**EXERCISE:**
Please restate, word for word, the lines below that begin at the one with "Mn6AgZnC2, P4/mmm, -, PET-OMat-S" and end at the one with "CoNiSi4 (C2/m) |". Leave out all other lines.

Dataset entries
———
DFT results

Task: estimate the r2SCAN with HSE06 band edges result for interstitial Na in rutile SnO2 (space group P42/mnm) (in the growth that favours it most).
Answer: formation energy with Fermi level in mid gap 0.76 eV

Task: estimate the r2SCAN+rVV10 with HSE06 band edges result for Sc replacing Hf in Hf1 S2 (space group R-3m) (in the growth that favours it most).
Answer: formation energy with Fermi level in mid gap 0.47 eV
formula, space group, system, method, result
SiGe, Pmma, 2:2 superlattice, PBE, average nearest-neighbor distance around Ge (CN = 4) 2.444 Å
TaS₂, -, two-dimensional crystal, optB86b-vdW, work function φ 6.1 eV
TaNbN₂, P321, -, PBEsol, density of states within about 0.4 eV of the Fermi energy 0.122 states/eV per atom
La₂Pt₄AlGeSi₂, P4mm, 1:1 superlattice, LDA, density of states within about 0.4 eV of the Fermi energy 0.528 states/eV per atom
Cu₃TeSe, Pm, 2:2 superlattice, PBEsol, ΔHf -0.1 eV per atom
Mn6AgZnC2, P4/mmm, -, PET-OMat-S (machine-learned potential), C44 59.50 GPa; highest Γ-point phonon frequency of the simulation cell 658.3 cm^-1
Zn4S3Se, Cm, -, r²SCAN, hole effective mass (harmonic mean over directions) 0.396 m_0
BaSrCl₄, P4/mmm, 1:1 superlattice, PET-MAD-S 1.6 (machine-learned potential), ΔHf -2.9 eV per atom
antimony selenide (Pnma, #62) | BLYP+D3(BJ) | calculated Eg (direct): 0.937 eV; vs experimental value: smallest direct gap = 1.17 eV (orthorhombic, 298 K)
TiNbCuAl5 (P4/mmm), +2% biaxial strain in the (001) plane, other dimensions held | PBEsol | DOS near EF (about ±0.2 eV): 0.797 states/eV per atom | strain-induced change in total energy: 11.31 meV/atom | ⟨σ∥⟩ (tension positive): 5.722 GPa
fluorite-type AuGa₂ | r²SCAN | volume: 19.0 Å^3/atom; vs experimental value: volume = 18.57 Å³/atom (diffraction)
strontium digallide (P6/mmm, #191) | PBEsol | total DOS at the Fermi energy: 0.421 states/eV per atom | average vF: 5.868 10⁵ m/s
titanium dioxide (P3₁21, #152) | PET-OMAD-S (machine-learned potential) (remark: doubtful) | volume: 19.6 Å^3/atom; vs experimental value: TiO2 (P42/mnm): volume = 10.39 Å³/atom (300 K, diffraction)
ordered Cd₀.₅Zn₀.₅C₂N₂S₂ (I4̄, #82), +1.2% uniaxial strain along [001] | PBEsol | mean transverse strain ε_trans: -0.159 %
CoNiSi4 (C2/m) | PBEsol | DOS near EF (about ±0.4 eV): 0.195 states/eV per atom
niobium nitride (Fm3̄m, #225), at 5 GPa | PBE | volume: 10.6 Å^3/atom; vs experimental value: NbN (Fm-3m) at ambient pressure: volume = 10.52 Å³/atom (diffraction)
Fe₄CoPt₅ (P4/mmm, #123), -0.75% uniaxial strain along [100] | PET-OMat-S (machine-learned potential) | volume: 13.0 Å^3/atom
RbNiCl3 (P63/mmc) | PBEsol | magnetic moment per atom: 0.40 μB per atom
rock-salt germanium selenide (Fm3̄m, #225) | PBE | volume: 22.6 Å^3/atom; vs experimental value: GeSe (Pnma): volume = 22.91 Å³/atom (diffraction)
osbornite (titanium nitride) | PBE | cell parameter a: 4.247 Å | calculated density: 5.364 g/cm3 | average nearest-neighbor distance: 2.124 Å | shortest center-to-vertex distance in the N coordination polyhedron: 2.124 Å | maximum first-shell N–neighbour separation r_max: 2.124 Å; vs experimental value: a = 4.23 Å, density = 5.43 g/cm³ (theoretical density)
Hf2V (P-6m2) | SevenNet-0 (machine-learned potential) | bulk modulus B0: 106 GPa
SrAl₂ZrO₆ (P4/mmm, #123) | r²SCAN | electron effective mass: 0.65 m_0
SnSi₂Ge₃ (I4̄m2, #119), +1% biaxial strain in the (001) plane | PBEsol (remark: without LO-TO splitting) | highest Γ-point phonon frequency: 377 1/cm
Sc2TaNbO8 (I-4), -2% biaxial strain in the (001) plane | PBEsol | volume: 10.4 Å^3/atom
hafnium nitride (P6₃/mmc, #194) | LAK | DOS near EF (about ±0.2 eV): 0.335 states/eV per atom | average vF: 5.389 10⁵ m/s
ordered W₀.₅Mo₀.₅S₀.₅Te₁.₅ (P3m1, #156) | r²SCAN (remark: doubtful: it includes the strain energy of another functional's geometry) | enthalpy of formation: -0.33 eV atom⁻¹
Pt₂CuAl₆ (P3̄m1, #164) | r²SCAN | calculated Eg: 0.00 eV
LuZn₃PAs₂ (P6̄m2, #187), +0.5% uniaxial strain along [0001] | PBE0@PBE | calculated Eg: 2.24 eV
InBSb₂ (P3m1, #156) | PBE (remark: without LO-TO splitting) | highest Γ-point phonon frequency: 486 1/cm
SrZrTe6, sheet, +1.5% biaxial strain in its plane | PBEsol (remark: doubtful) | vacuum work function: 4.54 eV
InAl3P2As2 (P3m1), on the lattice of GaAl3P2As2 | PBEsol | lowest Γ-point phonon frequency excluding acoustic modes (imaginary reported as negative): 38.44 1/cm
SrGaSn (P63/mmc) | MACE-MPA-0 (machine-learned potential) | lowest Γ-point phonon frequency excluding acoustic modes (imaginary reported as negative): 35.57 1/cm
———
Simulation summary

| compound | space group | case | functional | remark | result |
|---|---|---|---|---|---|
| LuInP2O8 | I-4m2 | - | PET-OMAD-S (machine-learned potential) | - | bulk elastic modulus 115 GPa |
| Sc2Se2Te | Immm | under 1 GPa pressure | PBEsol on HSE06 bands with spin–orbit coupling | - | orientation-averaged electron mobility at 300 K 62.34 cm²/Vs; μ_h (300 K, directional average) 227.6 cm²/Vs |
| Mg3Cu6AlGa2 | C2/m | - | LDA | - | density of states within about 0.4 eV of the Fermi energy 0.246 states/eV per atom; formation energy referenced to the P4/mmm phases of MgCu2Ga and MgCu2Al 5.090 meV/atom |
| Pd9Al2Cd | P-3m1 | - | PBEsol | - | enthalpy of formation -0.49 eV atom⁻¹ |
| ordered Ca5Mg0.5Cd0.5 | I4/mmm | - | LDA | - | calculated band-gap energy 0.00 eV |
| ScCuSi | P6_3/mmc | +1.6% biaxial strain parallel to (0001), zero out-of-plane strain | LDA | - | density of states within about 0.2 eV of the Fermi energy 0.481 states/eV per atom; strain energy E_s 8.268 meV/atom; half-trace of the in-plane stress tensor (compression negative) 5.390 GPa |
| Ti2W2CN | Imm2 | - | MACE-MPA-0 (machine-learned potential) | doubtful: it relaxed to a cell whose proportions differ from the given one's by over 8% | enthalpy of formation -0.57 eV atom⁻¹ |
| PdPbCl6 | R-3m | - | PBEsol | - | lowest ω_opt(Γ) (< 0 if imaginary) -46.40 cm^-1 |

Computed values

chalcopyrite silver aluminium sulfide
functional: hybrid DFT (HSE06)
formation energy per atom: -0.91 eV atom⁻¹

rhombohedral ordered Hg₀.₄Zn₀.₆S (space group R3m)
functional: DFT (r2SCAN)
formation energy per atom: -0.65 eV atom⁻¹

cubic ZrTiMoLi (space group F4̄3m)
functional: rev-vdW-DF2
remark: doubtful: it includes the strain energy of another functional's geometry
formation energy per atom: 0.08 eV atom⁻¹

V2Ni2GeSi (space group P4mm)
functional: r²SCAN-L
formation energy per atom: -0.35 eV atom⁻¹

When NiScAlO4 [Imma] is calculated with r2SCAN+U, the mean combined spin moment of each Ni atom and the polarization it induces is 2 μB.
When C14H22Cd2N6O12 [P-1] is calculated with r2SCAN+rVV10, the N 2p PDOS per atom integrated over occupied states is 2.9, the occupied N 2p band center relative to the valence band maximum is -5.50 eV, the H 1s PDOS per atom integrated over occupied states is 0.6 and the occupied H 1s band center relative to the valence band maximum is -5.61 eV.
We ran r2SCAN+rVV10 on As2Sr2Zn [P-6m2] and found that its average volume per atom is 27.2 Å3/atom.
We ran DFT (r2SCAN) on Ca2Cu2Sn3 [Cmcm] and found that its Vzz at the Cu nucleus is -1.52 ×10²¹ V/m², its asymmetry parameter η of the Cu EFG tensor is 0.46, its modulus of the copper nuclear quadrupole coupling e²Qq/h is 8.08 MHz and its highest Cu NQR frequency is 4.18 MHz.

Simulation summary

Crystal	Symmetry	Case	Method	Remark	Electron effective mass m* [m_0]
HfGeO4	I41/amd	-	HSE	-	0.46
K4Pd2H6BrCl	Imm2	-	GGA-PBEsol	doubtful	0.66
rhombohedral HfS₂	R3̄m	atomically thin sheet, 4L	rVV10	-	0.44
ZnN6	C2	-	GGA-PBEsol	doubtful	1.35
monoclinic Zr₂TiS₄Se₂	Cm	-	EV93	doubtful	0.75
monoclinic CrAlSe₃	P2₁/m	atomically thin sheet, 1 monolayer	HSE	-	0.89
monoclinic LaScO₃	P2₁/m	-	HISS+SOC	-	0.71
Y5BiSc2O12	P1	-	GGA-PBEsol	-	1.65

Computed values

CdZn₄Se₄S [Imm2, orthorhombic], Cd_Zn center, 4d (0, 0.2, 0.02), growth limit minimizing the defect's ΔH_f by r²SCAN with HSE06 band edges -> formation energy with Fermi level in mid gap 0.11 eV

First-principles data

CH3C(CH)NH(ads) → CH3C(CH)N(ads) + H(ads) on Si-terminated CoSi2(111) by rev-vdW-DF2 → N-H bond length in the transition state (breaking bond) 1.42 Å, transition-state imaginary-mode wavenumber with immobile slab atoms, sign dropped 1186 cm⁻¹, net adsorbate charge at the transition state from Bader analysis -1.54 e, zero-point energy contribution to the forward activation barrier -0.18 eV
———
**WORKED SOLUTION:**
Mn6AgZnC2, P4/mmm, -, PET-OMat-S (machine-learned potential), C44 59.50 GPa; highest Γ-point phonon frequency of the simulation cell 658.3 cm^-1
Zn4S3Se, Cm, -, r²SCAN, hole effective mass (harmonic mean over directions) 0.396 m_0
BaSrCl₄, P4/mmm, 1:1 superlattice, PET-MAD-S 1.6 (machine-learned potential), ΔHf -2.9 eV per atom
antimony selenide (Pnma, #62) | BLYP+D3(BJ) | calculated Eg (direct): 0.937 eV; vs experimental value: smallest direct gap = 1.17 eV (orthorhombic, 298 K)
TiNbCuAl5 (P4/mmm), +2% biaxial strain in the (001) plane, other dimensions held | PBEsol | DOS near EF (about ±0.2 eV): 0.797 states/eV per atom | strain-induced change in total energy: 11.31 meV/atom | ⟨σ∥⟩ (tension positive): 5.722 GPa
fluorite-type AuGa₂ | r²SCAN | volume: 19.0 Å^3/atom; vs experimental value: volume = 18.57 Å³/atom (diffraction)
strontium digallide (P6/mmm, #191) | PBEsol | total DOS at the Fermi energy: 0.421 states/eV per atom | average vF: 5.868 10⁵ m/s
titanium dioxide (P3₁21, #152) | PET-OMAD-S (machine-learned potential) (remark: doubtful) | volume: 19.6 Å^3/atom; vs experimental value: TiO2 (P42/mnm): volume = 10.39 Å³/atom (300 K, diffraction)
ordered Cd₀.₅Zn₀.₅C₂N₂S₂ (I4̄, #82), +1.2% uniaxial strain along [001] | PBEsol | mean transverse strain ε_trans: -0.159 %
CoNiSi4 (C2/m) | PBEsol | DOS near EF (about ±0.4 eV): 0.195 states/eV per atom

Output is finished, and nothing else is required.